Katherine Addison has created a fantastic world for these books – wide and deep and true.
My Review:
⭐⭐⭐⭐⭐
Rating: 5 out of 5.
I LOVED this book so much. On the surface it’s a murder mystery, or rather several murder mysteries, but really it’s a study of Thara Celehar. And Thara Celehar is SO relatable. He is humble and honest and prefers helping the commoners who petition him to involving himself in the politics he nevertheless gets drawn into. He has a deep-seated belief that he is somehow less worthy than others, and in some ways he is serving penance for what he perceives to be wrongs from his past. That most people wouldn’t see them as wrongs doesn’t matter, because he does. He cares for people and goes out of his way to help anyone and everyone, expecting nothing in return. Much as Maia was humble, honest, and hopeful in the Goblin Emperor, Celehar is humble and honest, though not hopeful. He is rather a pessimist.

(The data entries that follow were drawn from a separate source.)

without spin, and then tested for a lower magnetic state in r²SCAN, but not in the hybrids. \"HSE06, relaxed\" has each structure converged again in HSE06. The search alone was at the k-point (½, ½, ½). A site is named by the metals about its O in the perfect film. The proton was relaxed from three starts on every O, and from more on the lower ones, with no anneal of the film. The hydride was relaxed in holes throughout the cell, and again about the lowest. A minimum or a hop wasn't kept if its atoms that move over 0.5 Å are 20 or more, and form a chain across the cell, and so join their own images. A glass can relax for good when it's disturbed. So at low or limiting minima the defect was undone and the film relaxed, and any gain of over 0.05 eV was added back there, and at each minimum that is nearer to that film than to the first. That test can miss a gain, so a low site may still owe some of its depth to one. It can also find a gain that a form hadn't taken, which puts that form too high. At −1, H was also searched throughout the cell as a hydroxyl beside two electrons that metals trap, mostly by drawing two metals together as the O between them made way. That search was at (¼, ¼, ¼), and passed over any form whose undoing left the glass itself lower. Each such form has its own correction for images. It had no hops, so how fast it arises is unknown. The table's energies are r²SCAN single points at 540 eV on the search's structures. An O's lowest minimum may also be one that the search for hops came upon, and the low sites were searched hardest. The cell's lowest were relaxed again at 540 eV. A formation energy has the Fermi level at the same method's conduction edge, with the atoms at rest, counts O from ½O₂ and H from ½H₂, and has Kumagai and Oba's correction for a charge's 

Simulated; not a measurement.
{"formula": "Y4Si2O7S3", "space_group": "I4_1/amd", "property": "refractive index and optical absorption", "method": {"name": "r²SCAN by independent particles, moved to HSE06's gap, without excitons, local fields, phonons or spin–orbit coupling", "program": "dft", "known_error": "In our tests on 54 crystals with direct gaps over 1.2 eV, it missed the refractive index measured below the gap by 3% on average, while Abbe numbers were about a quarter too high, and absorption near the edge was often only half the measured."}, "notes": ["The onsets share the error of HSE06's gap. In our tests on 150 semiconductors to which it gave 1 to 4 eV, HSE06 missed the measured gap by 0.3 eV on average, and was up to about 1 eV too narrow in ionic ones.", "The remaining notes are on the crystal's structure and ground state.", "The gap in r²SCAN is typically 20 to 30% too narrow, by our tests."], "structure": {"origin_choice": 2, "cell": {"a": 11.674, "c": 13.638}, "sites": [["Y", "16g", 0.1718, 0.4218, 0.875], ["Y", "16h", 0, 0.0136, 0.3409], ["Si", "16h", 0, 0.1249, 0.0961], ["O", "8e", 0, 0.25, 0.1482], ["O", "16h", 0, 0.0178, 0.1738], ["O", "32i", 0.1224, 0.1089, 0.0415], ["S", "4a", 0, 0.75, 0.125], ["S", "4b", 0, 0.25, 0.375], ["S", "16f", 0.3535, 0, 0]], "relaxed_in": "r²SCAN", "starting_structure": "a measured one from the Crystallography Open Database"}, "values": {"refractive_index_at_long_wavelengths": 2.16, "electronic_permittivity": 4.65, "refractive_index_at_589_nm": 2.23, "birefringence_at_long_wavelengths": 0.002, "birefringence_at_589_nm": 0.004, "abbe_number": 22, "onset_of_direct_absorption_at_1_per_μm_eV": 3.93, "onset_above_band_gap_eV": 0.4, "onset_of_direct_absorption_at_10_per_μm_eV": 4.34, "direct_absorption_at_589_nm_per_μm": 0, "efficiency_of_an_ideal_solar_cell_0.5_μm_thick_by_direct_absorption_percent": 0.1}, "ground_state": {"method": "r²SCAN", "program": "dft", "energy_above_hull_meV_per_atom": 0, "magnetic_order": "none"}, "notes_on_the_results": {"notes": ["Every transition is moved up by 0.56 eV, which makes the least direct gap 3.53 eV, as in HSE06. That is also its band gap.", "The transition across r²SCAN's least direct gap, at Γ, is forbidden or nearly so: its Kane energy 2|p|²/m is under 0.01 eV. The first transition at that point whose mean Kane energy is 1 eV or more lies 0.82 eV higher.", "Direct absorption that is under 1 per μm, but can still matter in a thick piece, begins at the least direct gap of 3.53 eV.", "Some polarisation reaches 1 per μm at 3.85 eV, and at 4.06 eV all of them do, a spread of 0.21 eV. By axis, it is first reached at 4.06 eV across c and 3.85 eV along c.", "Up to 11 eV, the mean ε₂, smoothed, has a peak of 6.2 at 6.3 eV."]}, "run_times": {"this_property": ["HSE06 single point with band energies (64 atoms, 16 k-points, bands at 3 k-points): 67 s on 32 vCPUs (AMD EPYC).", "r²SCAN single point with independent-particle optics, 2 runs (64 atoms, 16 k-points): 42 s (1 k-point for the optics, 181 empty bands) and 13 min (275 empty bands) on 16 vCPUs (AMD EPYC).", "Together these used 4.4 vCPU-hours."]}}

[-1.31, -1.88, 36.4], [-1.3, -1.89, 34.08], [6.52, -9.56, 34.19], [6.51, -9.59, 31.91], [-1.32, -1.88, 31.76], [-1.32, -1.89, 29.5], [6.49, -9.56, 29.62], [1.98, -10.17, 40.83], [4.25, -9.87, 41.05], [4.25, -9.87, 38.66], [1.97, -10.17, 38.68], [1.97, -10.17, 36.4], [4.24, -9.87, 36.4], [4.23, -9.87, 34.09], [1.97, -10.17, 34.19], [1.98, -10.19, 31.9], [4.24, -9.87, 31.75], [4.24, -9.89, 29.48], [1.97, -10.17, 29.62], [-0.55, -8.33, 40.83], [1.72, -8.02, 41.05], [1.72, -8.02, 38.66], [-0.55, -8.33, 38.68], [-0.55, -8.33, 36.4], [1.72, -8.02, 36.4], [1.73, -8.03, 34.06], [-0.55, -8.33, 34.19], [-0.55, -8.34, 31.9], [1.72, -8.02, 31.76], [1.73, -8.02, 29.65], [-0.57, -8.32, 29.6], [-3.07, -6.49, 40.83], [-0.8, -6.18, 41.05], [-0.8, -6.18, 38.66], [-3.07, -6.49, 38.68], [-3.07, -6.49, 36.4], [-0.8, -6.18, 36.4], [-0.79, -6.18, 34.08], [-3.07, -6.49, 34.19], [-3.06, -6.47, 31.89], [-0.79, -6.18, 31.77], [-0.76, -6.16, 29.64], [-3.06, -6.52, 29.56], [4.5, -12.02, 40.83], [-3.32, -4.34, 41.05], [-3.33, -4.34, 38.66], [4.5, -12.02, 38.68], [4.5, -12.02, 36.4], [-3.33, -4.34, 36.4], [-3.34, -4.34, 34.08], [4.5, -12.01, 34.19], [4.5, -12.0, 31.9], [-3.32, -4.35, 31.72], [-3.29, -4.35, 29.53], [4.49, -12.02, 29.63]], "largest_force_eV_per_A": 0.043}, "notes_on_the_results": {"warnings": ["KTbS₂'s bare levels, and so the dipole, are those of its partly filled plane, and may be far from a real surface's. So may the line-up, where the crystals hardly bond.", "The Fermi level has reached r²SCAN's own conduction band, whose carriers hold it back, so the barriers are less sure. The edges are read just behind the relaxed atoms."]}, "run_times": ["structure search with the learned potential PET-MAD and D3 (240 atoms): 233 s on 16 vCPUs (AMD EPYC).", "r²SCAN+rVV10 potentials and edges of a bulk crystal in our DFT code (4 atoms): 4 s on 16 vCPUs (AMD EPYC).", "HSE06 band edges of a bulk crystal in our DFT code (4 atoms): 38 s on 16 vCPUs (Intel Xeon).", "r²SCAN+rVV10 relaxation of a slab in our DFT code, 3 runs (96 to 240 atoms): 195 to 3,836 s each on 16 vCPUs (AMD EPYC, Intel Xeon).", "r²SCAN+rVV10 single point of a slab in our DFT code (240 atoms): 732 s on 60 vCPUs (Intel Xeon).", "r²SCAN+rVV10 single point of a slab in our DFT code, 2 runs (96 to 144 atoms): 198 to 481 s each on 16 vCPUs (AMD EPYC, Intel Xeon)."]}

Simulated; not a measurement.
{"formula": "VOF3", "space_group": "P2_1/c", "property": "effective masses", "method": {"name": "r²SCAN+rVV10 without spin–orbit coupling or phonons, as the bare bands' conductivity masses, averaged over each edge's carriers at 300 K", "program": "The DFT code and BoltzTraP2 26.3.1"}, "notes": ["A carrier's mass is the harmonic mean over directions.", "The distance to the next band is the least at one k-point, among the states within 0.1 eV of the edge.", "A density-of-states mass gives the effective density of states at 300 K, and can lie under the conductivity mass where a band isn't parabolic.", "Coordinates of k are in the reciprocal axes of the conventional cell.", "The remaining notes are on the crystal's structure and ground state.", "A crystal with this formula and space group has been made, but this one began from another, predicted structure, and needn't have the same arrangement of atoms.", "In our tests on thirteen oxides of pentavalent V, the gap in r²SCAN was from 13% narrower than the measured one to 30% wider, and more often wider."], "caution": "Some of these results are doubtful; see the notes after them.", "structure": {"cell": {"a": 4.714, "b": 12.022, "c": 4.706, "beta": 72.78}, "sites": [["V", "4e", -0.0199, 0.1567, 0.2787], ["O", "4e", 0.24, 0.5709, 0.0297], ["F", "4e", 0.2235, 0.7068, 0.4818], ["F", "4e", 0.2175, 0.1927, 0.5009], ["F", "4e", 0.2331, 0.0768, 0.0224]], "relaxed_in": "r²SCAN+rVV10", "starting_structure": "a calculated one from the Materials Project"}, "values": {"electron_mass_mₑ": 23, "electron_masses_by_direction_mₑ": {"at 16° from c": 15, "along b": 25, "at 16° from the normal to the bc plane": 37}, "electron_density_of_states_mass_mₑ": 16, "effective_density_of_conduction_states_at_300_K_per_cm3": 1.6e+21, "conduction_bottom_at": "zone-boundary point k = (0.5, 0, 0)", "distance_to_the_next_conduction_band_eV": 0.0, "hole_mass_mₑ": 12, "hole_masses_by_direction_mₑ": {"at 12° from the normal to the ab plane": 8.0, "at 12° from a": 15, "along b": 20}, "hole_density_of_states_mass_mₑ": 13, "effective_density_of_valence_states_at_300_K_per_cm3": 1.1e+21, "valence_top_at": "near k = (0.36, 0.01, 0.45)", "distance_to_the_next_valence_band_eV": 0.0}, "ground_state": {"method": "r²SCAN+rVV10", "program": "dft", "energy_above_hull_meV_per_atom": 15, "magnetic_order": "none"}, "notes_on_the_results": {"notes": ["A check of the slopes at some points suggests that the interpolation makes the electrons about 12% too heavy.", "The remaining notes are on the crystal's structure and ground state.", "The crystal's relaxation moved far from the starting structure.", "The crystal lies 15 meV per atom above another structure of this formula, one from our own calculations in space group P2_1/c too but with its atoms arranged differently."], "on_the_method": {"known_error": "We have no test on bands as narrow as its electrons' and holes', whose masses depend strongly on the functional, and whose real carriers often hop as small polarons."}}, "run_times": {"this_property": ["r²SCAN+rVV10 single point with band energies, 5 runs (20 atoms, 32 k-points): from 9 s (bands at 74 k-points) to 43 s (bands at 320 k-points) on 16 vCPUs (Intel Xeon), summing to 97 s.", "r²SCAN+rVV10 single point with band energies (20 atoms, 32 k-points, bands at 1 k-point): 14 s on 4 vCPUs (Intel Xeon).", "BoltzTraP2, band interpolation and Boltzmann transport (20 atoms, 12 bands, 298 irreducible k-points): 6 s on 4 vCPUs (AMD EPYC).", "Together these used 27 vCPU-minutes."]}}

0.412, 0.8828, 0.0046], ["Ge", 0.3534, 0.7404, 0.5028], ["O", 0.6282, 0.7044, 0.8255], ["O", 0.7126, 0.9578, 0.6366], ["N", 0.8042, 0.0767, 0.7326], ["O", 0.2797, 0.5095, 0.9469], ["O", 0.2997, 0.9404, 0.8703], ["O", 0.746, 0.3162, 0.4581], ["Ge", 0.483, 0.2582, 0.5441], ["Ge", 0.6046, 0.862, 0.8271], ["Ge", 0.554, 0.7786, 0.5648], ["O", 0.3882, 0.3563, 0.9907], ["O", 0.973, 0.9028, 0.9058], ["O", 0.3351, 0.2118, 0.7282], ["O", 0.9581, 0.021, 0.4618], ["N", 0.1661, 0.6004, 0.4309], ["O", 0.9132, 0.5538, 0.5839], ["O", 0.938, 0.9015, 0.6778], ["Ge", 0.2371, 0.6622, 0.8226], ["O", 0.8023, 0.752, 0.4523], ["Ge", 0.7334, 0.1178, 0.6376], ["O", 0.7638, 0.7307, 0.9172], ["Ge", 0.192, 0.2492, 0.906], ["O", 0.353, 0.6132, 0.6028], ["O", 0.4973, 0.396, 0.7307], ["Ge", 0.265, 0.5024, 0.4662], ["Ge", 0.9239, 0.751, 0.9147], ["Ge", 0.6072, 0.5662, 0.8504], ["O", 0.8842, 0.3506, 0.9839], ["O", 0.351, 0.3386, 0.5296], ["Ge", 0.7259, 0.3906, 0.5049], ["O", 0.7541, 0.502, 0.8586], ["O", 0.8811, 0.6172, 0.7932], ["O", 0.2263, 0.3556, 0.8684], ["O", 0.9907, 0.1252, 0.9679], ["Ge", 0.4986, 0.9783, 0.5094], ["O", 0.7232, 0.5054, 0.9565], ["N", 0.2139, 0.3464, 0.4617], ["O", 0.9463, 0.5214, 0.4581], ["N", 0.1504, 0.3686, 0.7139], ["O", 0.1591, 0.4461, 0.581], ["Ge", 0.0053, 0.0663, 0.5106], ["O", 0.6244, 0.133, 0.4262]]}, "definitions": "The barrier for holes is the channel's valence edge less the insulator's, and that for electrons is the insulator's conduction edge less the channel's. By our own rule, the glass's valence edge passes over one filled level for every 20 anions, which in oxides usually puts it 0.2 to 0.7 eV under the highest, and with nitrogen can put it further. Its conduction edge passes over up to as many empty levels that are spread over fewer than ten atoms.", "notes_on_the_results": {"why_null": "Most of this design's stacks have no gap, so charge can cross their interfaces and pin the line-up. The mean barriers are left null, as are those of each stack with no gap."}, "run_times": ["r²SCAN and HSE06 on the channel's crystal in our DFT code (8 atoms): 26 s on 16 vCPUs (Intel Xeon).", "melt, quench and vibrations of the glass with PET-MAD, 6 runs (116 atoms): 1,190 to 2,680 s each on 4 vCPUs (AMD EPYC, Intel Xeon).", "r²SCAN relaxation of the glass in our DFT code, 6 runs (116 atoms): 173 to 667 s each on 16 vCPUs (AMD EPYC).", "levels of the glass in our DFT code, once with HSE06 and twice with dielectric-dependent PBE0, 6 runs (116 atoms): 464 to 934 s each on 16 vCPUs (AMD EPYC).", "melt and quench of the insulator on the channel with PET-MAD, 10 runs (231 atoms): 1,134 to 1,580 s each on 16 vCPUs (AMD EPYC).", "r²SCAN relaxation of the stack in our DFT code, 10 runs (231 atoms): 159 to 638 s each on 16 vCPUs (AMD EPYC, Intel Xeon)."]}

I loved the journey of it, the way the story meandered from mystery to mystery, as Celehar followed his calling to help anyone who asked it of him. Along the way he finds several unexpected friends and people who obviously care for him, though he seems unable to believe it.
It is satisfying, in a way, to see all of these people who clearly value him, as the reader must value him after following him through his journey, and at the same time him not value himself. I hope that many good things are in store for Celehar, and I hope we get to continue on his journey to accept that maybe he’s not as terrible as he thinks he must be.
*Thanks to NetGalley and Macmillan Tor-Forge for providing an e-arc for review.
I listened to the audiobook of this, and the narrator did an amazing job; he just glides smoothly through all the ridiculously long and difficult names and I would not manage to be that smooth.
I was occasionally confused about which minor character was which (partly because I listened to it over several weeks because I had little time to devote to it each day), but overall I found the story compelling and fascinating.
I love how Addison thrusts us into the unknown world of the Imperial Court with a language and set of societal rules that are complicated and unfamiliar and just leaves us to figure it out — much as she dumps Maia into the same situation. I felt an intense kinship with Maia because of that, and because of his background and temperament, and it was immensely satisfying to watch him coming into his own as emperor and slowly making friends and finding his place.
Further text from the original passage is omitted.